An ARM loan is where the interest rate may increase or decrease over the term of your loan. Our adjustable-rate loans begin with a low constant rate for a specific period of time, and then may adjust upward or downward based on a periodic review of a loan index. Our ARM loans provide the advantage of allowing the homeowner to take advantage of a lower introductory rate over what is available under a fixed-rate loan. Adjustable-rate loans are more popular with individuals who do not plan to live in the home for an extended period of time.

Benefits:

  • Interest savings in the short-run compared to comparable fixed-rate loans
  • Terms and features to suit almost any borrowers' needs
  • Qualify for higher loan amounts with lower interest rates than comparable fixed-rate loans
  • Interest only options are available

Arm Products:

1-Year ARM - Treasury indexed adjustable rate loan where the interest rate may be adjusted annually.

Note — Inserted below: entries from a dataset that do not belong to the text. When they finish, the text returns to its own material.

First-principles data

Compound; Symmetry; Case; Method; Remark; Result
PbLiNa2; F-43m, #216; -; PET-OMAD-S (machine-learned potential); -; K0 18 GPa
Al7AuCa2; P4mm, #99; -; SG4; -; electronic density of states near the Fermi level (within about 0.2 eV) 0.236 states/eV per atom
GeSc2Te4; R-3m; +1.5% biaxial strain in the (0001) plane, other dimensions held; r2SCAN+rVV10; -; computed bandgap energy 0.99 eV
NiPt2W; I4/mmm, #139; constrained to the TaPt2Ni lattice; r2SCAN meta-GGA; -; "average nearest-neighbor distance ⟨dNN⟩ 2.725 angstrom; W-site bond length averaged over the 12 nearest neighbours 2.736 angstrom"
BiNb5; Cmmm, #65; -; DFT (PBEsol); -; electronic density of states near the Fermi level (within about 0.4 eV) 0.826 states/eV per atom
BiNO2F6; Cmmm, #65; P = 3 GPa; HSEsol; -; computed bandgap energy 5.15 eV
Ca3BBiO3; P63/mmc, #194; -; MACE-MPA-0+D3(BJ) (machine-learned potential); -; "elastic constant C44 34.07 GPa; Poisson's ratio νH in the Hill approximation 0.213; longitudinal wave velocity of the polycrystalline aggregate 4.909 km s⁻¹; transverse sound velocity vt of the polycrystalline aggregate 2.965 km s⁻¹; Debye characteristic temperature from elastic data 371.6 K"
ZnAuAgSiSe4; I-4, #82; -; HISS+SOC; -; computed bandgap energy 1.41 eV
SnLiAs; R-3m, #166; (10-10) in-plane biaxial strain of -3%; HSE06 hybrid DFT; -; computed bandgap energy 0.00 eV
PtMn2Cr; P4/mmm, #123; -; PBEsol+SOC; doubtful; net spin moment 0.47 Bohr magnetons per atom
W5Nb2; R-3m, #166; -; DFT-LDA; -; average volume per atom 15.9 A^3/atom
MgPb3S2Se2; R-3m, #166; -; DFT (PBEsol); -; "elastic constant C44 44.49 GPa; Poisson's ratio νH in the Hill approximation 0.290; longitudinal wave velocity of the polycrystalline aggregate 3.699 km s⁻¹; transverse sound velocity vt of the polycrystalline aggregate 2.012 km s⁻¹; Debye characteristic temperature from elastic data 228.8 K"
AlHfTi6; P-6m2, #187; -; optB88-vdW; -; formation energy -0.07 eV per atom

3-Year ARM - Treasury indexed adjustable rate loan that has an initial fixed rate of 3 years and thereafter may be adjusted annually.

5-Year ARM - Treasury indexed adjustable rate loan where the initial rate is fixed for 5 years and thereafter may be adjusted annually.

7-Year ARM - Treasury indexed adjustable rate loan that has an initial fixed rate for 7 years and thereafter may be adjusted annually.


Interest rate components for Adjustable-Rate Mortgages:

Index - A number used to compute the interest rate for an adjustable-rate mortgage (ARM). The index is generally a published number or percentage, such as the average interest rate or yield on Treasury bills.

Margin - The margin is the amount (shown as a percentage) that is added to the index to determine what your new mortgage rate will be until the next adjustment period.